"Rififi", made in France in 1954, was a groundbreaking film at the time of its release and still holds up well today. It is a film about a caper heist and the 28 minute jewelry store robbery, filmed with no dialog or music, is the highlight of the film. However, the film offers much more. The actors are all superb and memorable. Director Jules Dassin had a very small budget and had to use lesser known actors. Jean Servais, gaunt and haggard after years of alcoholism is perfect as Tony, the leader of the gang. Dassin himself plays Cesare, the safe cracker whose careless indiscretions following the robbery spoils their "perfect crime". The film also features superb cinematographer, gritty and stark, and the city of Paris becomes a character in itself. Dassin would only film outdoor scenes on cloudy and rainy days which gives the film a documentary-type feel.

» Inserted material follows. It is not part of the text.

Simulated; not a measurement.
{"material": "amorphous Si₅₃Ba₃₈Y₉ oxide", "family": "silicate glasses and oxynitrides", "design": {"base": "Si", "second": "Y", "second_percent": 9, "third": "Ba", "third_percent": 38, "fourth": null, "fourth_percent": 0, "nitrogen": 0}, "nominal_atomic_percent": {"Ba": 14.76, "O": 61.17, "Si": 20.58, "Y": 3.5}, "method": "One cell of this glass, which learned potentials quenched from the melt and DFT then relaxed. One cell's values scatter about the glass's. Springs kept the hot anions from pairing. So fast a quench leaves more disorder than a real glass has, and the composition may really crystallise or unmix. VASP then calculated the cells in r²SCAN+rVV10 at one k-point, without spin. A cell counts as relaxed if no force is over 0.15 eV/Å. A learned potential proposes how the ions follow a strain or a field, and directions in which it slides are pinned. That can leave one cell's modulus a fifth too high. The moduli are Voigt's averages, an upper bound. Neighbours are counted within 1.32 times the cation's usual distance to its three nearest anions, and their means are over the cations. The mean bond length averages each kind of bond's median. The formation energy is from the elements' crystals and molecules, whose runs had their own cutoff and k-meshes, with no correction. The electrons' responses are plain r²SCAN's. The spectrum is of independent electrons on a finer mesh, with the empty bands raised by HSE06's shift. Tauc's line is fitted where α is 30,000 to 200,000 per cm, and no gap is given where it ends well below the cells' lowest transitions. The index is at 633 nm, from ε∞ in a finite field, with that spectrum's dispersion.", "check_against_measurements": {"summary": "Against measurements on dense films and bulk glasses of oxides and oxynitrides, this method's mean error, and its root-mean-square error in a change, were: density 1% low and 5% (45 cases); Young's modulus 18% low and 21% (29 cases); index 1% high and 3% (34 cases); dielectric constant κ 3% low and 37% (76 cases); Tauc gap 13% low and 23% (31 cases, and 1 with no value). Over amorphous materials of all sorts, they were 1% high and 2% for 50 bond lengths, and 1% high and 13% for 53 coordination numbers. No formation energy or thermal conductivity was compared.", "properties": {"density": {"bar": "met", "least_change_taken_as_resolved": "12%"}, "Young's modulus": {"bar": "missed, with an error in a change of 21% (23% among films), against a bar of 11% and 64% for predicting no change", "least_change_taken_as_resolved": "26%"}, "refractive index": {"bar": "missed, with an error in a change of 4.1% among films, against a bar of 3.5% and 19% for predicting no change", "least_change_taken_as_resolved": "7%"}, "dielectric constant κ": {"bar": "missed, with an error in a change of 37% (45% among films), against a bar of 15% and 90% for predicting no change", "least_change_taken_as_resolved": "57%"}, "Tauc gap": {"bar": "missed, with an error in a change of 23%, against a bar of 9% and 39% for predicting no change", "least_change_taken_as_resolved": "26%"}, "mean bond length": {"bar": "missed, with an error in a change of 2.7% among films, against a bar of 2% and 22% for predicting no change", "least_change_taken_as_resolved": "4%"}, "mean coordination number": {"bar": "missed, with an error in a change of 13% (15% among films), against a bar of 10% and 69% for predicting no change", "least_change_taken_as_resolved": "17%"}}}, "atoms_in_the_cell": {"Ba": 15, "O": 60, "Si": 21, "Y": 2}, "density_g_per_cm3": 4.087, "youngs_modulus_gpa": 57.85, "mean_coordination": 5.395, "mean_bond_length_angstrom": 2.287, "formation_energy_ev_per_atom": -3.22, "static_dielectric_constant": 10.353, "refractive_index": 1.678, "tauc_gap_ev": 6.022, "bulk_modulus_gpa": 56.482, "shear_modulus_gpa": 21.76, "electronic_dielectric_constant": 2.767, "hse06_gap_between_levels_at_gamma_ev": 5.533, "failures": [], "structure_from_the_learned_potential": {"cubic_cell_side_angstrom": 11.631, "positions_angstrom": {"Ba": [[4.006, 4.64, 9.581], [9.33, 9.567, 8.188], [8.348, 3.25, 5.432], [0.8, 0.607, 4.663], [2.889, 11.292, 9.169], [9.925, 9.883, 3.669], [5.373, 8.095, 8.717], [7.772, 8.349, 0.487], [11.353, 11.363, 11.467], [4.069, 5.19, 2.58], [11.365, 6.084, 9.374], [10.785, 6.211, 2.573], [6.209, 11.139, 3.416], [9.454, 2.663, 9.692], [1.977, 7.261, 6.226]], "O": [[2.763, 2.724, 8.018], [2.7, 5.134, 4.805], [0.66, 1.423, 7.307], [3.738, 0.834, 0.994], [3.413, 7.491, 0.453], [2.339, 6.412, 9.835], [10.555, 11.341, 6.276], [6.878, 10.022, 9.799], [10.962, 7.66, 7.21], [2.11, 10.591, 0.036], [7.846, 7.451, 8.087], [10.295, 9.153, 10.571], [0.311, 3.554, 9.044], [1.746, 2.233, 1.796], [6.917, 0.992, 1.461], [8.603, 3.401, 2.615], [9.396, 5.574, 6.91], [5.421, 7.537, 2.176], [3.187, 8.894, 9.858], [4.397, 9.901, 1.36], [10.537, 0.297, 8.943], [10.288, 6.759, 0.013], [4.914, 3.603, 6.692], [6.908, 0.499, 8.145], [1.262, 9.527, 4.603], [6.309, 6.256, 10.584], [10.158, 1.27, 3.286], [11.022, 3.388, 1.82], [1.775, 1.551, 10.825], [3.681, 3.238, 0.205], [3.586, 9.375, 7.054], [2.99, 8.319, 2.909], [7.767, 0.75, 10.652], [2.344, 10.919, 2.638], [10.922, 8.776, 1.574], [8.215, 4.684, 0.244], [2.844, 2.504, 5.416], [5.838, 5.4, 4.875], [6.872, 5.056, 7.232], [1.486, 4.95, 2.005], [1.017, 3.97, 6.554], [6.171, 3.888, 1.675], [9.085, 7.579, 5.127], [9.4, 1.682, 0.731], [7.635, 9.166, 3.151], [4.401, 6.085, 7.247], [3.869, 10.241, 4.551], [6.489, 3.588, 10.267], [11.329, 6.158, 5.075], [5.221, 0.589, 10.188], [7.894, 5.908, 2.57], [9.746, 2.14, 7.197], [0.932, 8.041, 11.197], [5.414, 8.258, 5.365], [8.823, 10.758, 0.995], [5.845, 10.592, 6.288], [8.432, 5.154, 9.328], [4.503, 1.046, 7.018], [6.749, 1.28, 5.537], [0.859, 3.28, 3.989]], "Si": [[1.853, 3.871, 5.156], [8.194, 0.51, 0.62], [4.113, 8.29, 1.683], [10.219, 6.807, 6.03], [1.089, 2.93, 7.83], [8.099, 5.917, 7.872], [9.802, 2.36, 2.192], [6.069, 0.513, 6.739], [2.467, 7.768, 10.716], [11.002, 8.207, 0.056], [7.642, 4.52, 1.798], [10.676, 0.838, 7.418], [3.796, 2.477, 6.747], [2.637, 2.02, 0.42], [5.41, 5.181, 6.405], [7.266, 4.99, 10.548], [0.934, 3.528, 2.345], [2.551, 9.677, 3.71], [4.627, 9.543, 5.871], [3.117, 10.945, 1.167], [6.616, 11.588, 9.699]], "Y": [[6.972, 7.36, 4.097], [5.653, 2.218, 0.152]]}}, "structure_relaxed_by_dft": {"cubic_cell_side_angstrom": 11.545, "positions_angstrom": {"Ba": [[4.023, 4.157, 9.599], [9.76, 9.302, 8.112], [8.122, 3.453, 5.158], [1.14, 0.866, 4.423], [2.892, 11.066, 9.067], [9.959, 9.97, 3.751], [5.444, 8.06, 8.909], [7.894, 8.072, 0.817], [11.416, 0.007, 11.252], [4.018, 4.726, 3.17], [11.458, 5.056, 10.809], [0.394, 7.067, 2.758], [6.058, 11.074, 3.38], [8.884, 2.534, 8.991], [2.083, 7.233, 7.197]], "O": [[2.527, 2.914, 7.705], [1.875, 5.634, 4.675], [0.594, 1.409, 7.015], [3.862, 0.763, 1.155], [3.734, 7.297, 0.296], [2.248, 5.924, 10.004], [10.621, 11.064, 6.023], [5.522, 10.565, 9.381], [11.075, 7.326, 6.948], [2.285, 10.497, 11.518], [7.914, 7.478, 8.173], [11.222, 9.249, 10.179], [0.036, 3.287, 8.904], [1.882, 2.257, 2.101], [6.954, 0.661, 1.344], [8.763, 3.183, 2.523], [9.167, 5.475, 6.862], [5.44, 7.301, 2.379], [2.841, 8.426, 9.581], [4.5, 9.666, 1.351], [10.287, 0.327, 8.595], [10.183, 7.167, 0.085], [4.866, 3.582, 6.814], [6.594, 1.006, 7.911], [1.18, 9.187, 4.383], [6.53, 6.409, 10.714], [10.324, 0.957, 2.785], [11.049, 3.067, 1.311], [1.914, 1.785, 10.99], [3.852, 3.274, 0.674], [3.623, 9.367, 7.133], [2.936, 8.091, 2.713], [7.324, 0.837, 10.363], [2.486, 10.711, 2.645], [11.104, 9.258, 1.385], [8.357, 4.898, 0.511], [3.0, 2.701, 5.006], [5.871, 5.375, 5.149], [6.794, 5.024, 7.621], [1.351, 4.887, 1.693], [0.575, 4.013, 6.427], [6.33, 3.829, 1.945], [9.095, 7.569, 5.138], [9.194, 1.549, 0.4], [7.614, 9.151, 3.206], [4.369, 6.028, 7.486], [3.877, 9.804, 4.544], [6.654, 3.708, 10.463], [10.794, 5.583, 4.855], [4.87, 1.527, 9.96], [8.0, 5.677, 3.033], [9.588, 1.977, 6.611], [1.161, 7.596, 0.12], [5.625, 8.183, 5.726], [8.697, 10.442, 0.078], [5.755, 10.701, 6.136], [8.593, 5.208, 9.47], [4.202, 1.105, 6.792], [6.444, 1.49, 5.24], [0.388, 3.51, 3.81]], "Si": [[0.637, 4.683, 4.974], [8.049, 0.312, 0.217], [4.229, 8.031, 1.656], [10.057, 6.584, 5.97], [0.864, 2.93, 7.608], [8.11, 5.921, 8.04], [9.8, 2.123, 1.844], [5.799, 0.751, 6.489], [2.485, 7.364, 10.718], [11.235, 8.402, 0.001], [7.806, 4.473, 2.01], [10.562, 0.758, 7.049], [3.607, 2.612, 6.465], [2.807, 2.04, 0.715], [5.42, 5.14, 6.676], [7.429, 5.106, 10.696], [0.806, 3.502, 2.216], [2.563, 9.4, 3.658], [4.688, 9.445, 5.961], [3.247, 10.759, 1.17], [6.002, 0.527, 9.394]], "Y": [[6.998, 7.333, 4.237], [5.804, 2.311, 0.393]]}}, "run_times": ["melt and quench on the learned potential PET-MAD-S 1.6 (with VASP's single points, to correct its pressure), 6 runs (98 to 103 atoms): 4,387 to 6,146 s each on 4 vCPUs (AMD EPYC, Intel Xeon).", "r²SCAN+rVV10 relaxation in VASP, 6 runs (98 to 103 atoms): 781 to 2,326 s each on 16 vCPUs (AMD EPYC, Intel Xeon).", "r²SCAN response to a field in VASP, 4 runs (98 to 103 atoms): 1,002 to 2,600 s each on 16 vCPUs (AMD EPYC, Intel Xeon).", "r²SCAN+rVV10 force constants in VASP, 4 runs (98 to 103 atoms): 549 to 918 s each on 16 vCPUs (AMD EPYC).", "r²SCAN+rVV10 elastic constants in VASP, 5 runs (98 to 103 atoms): 1,141 to 1,576 s each on 16 vCPUs (AMD EPYC).", "HSE06 levels in VASP, 4 runs (98 to 103 atoms): 192 to 319 s each on 16 vCPUs (AMD EPYC, Intel Xeon).", "r²SCAN optical spectrum in VASP, 4 runs (98 to 103 atoms): 652 to 1,173 s each on 16 vCPUs (AMD EPYC).", "r²SCAN+rVV10 elastic constants in VASP, with no result: 1,706 s on 16 vCPUs (AMD EPYC)."]}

Criterion's DVD release is superb. The print is flawless, as far as I could tell on my 35" screen, and I could not see any flaws or distractions. This is the original un-cut version of the film. The film was initially condemned by the Catholic Church in the U.S. and slapped with a "C" rating. It was then released with 3 scenes edited and a Bible verse flashed onto the screen before the opening credits! This is the version Dassin intented without the cuts or the Bible verse. A dubbed version is included for those who dislike reading sub-titles.
Other extras include an essay, trailer, and a 30 minute interview with Jules Dassin which was filmed in the summer of 2000. Dassin talks about the blacklist, which ended his career in Hollywood in the early 50s, and about the making of "Rififi" in France and how it ressurected his career.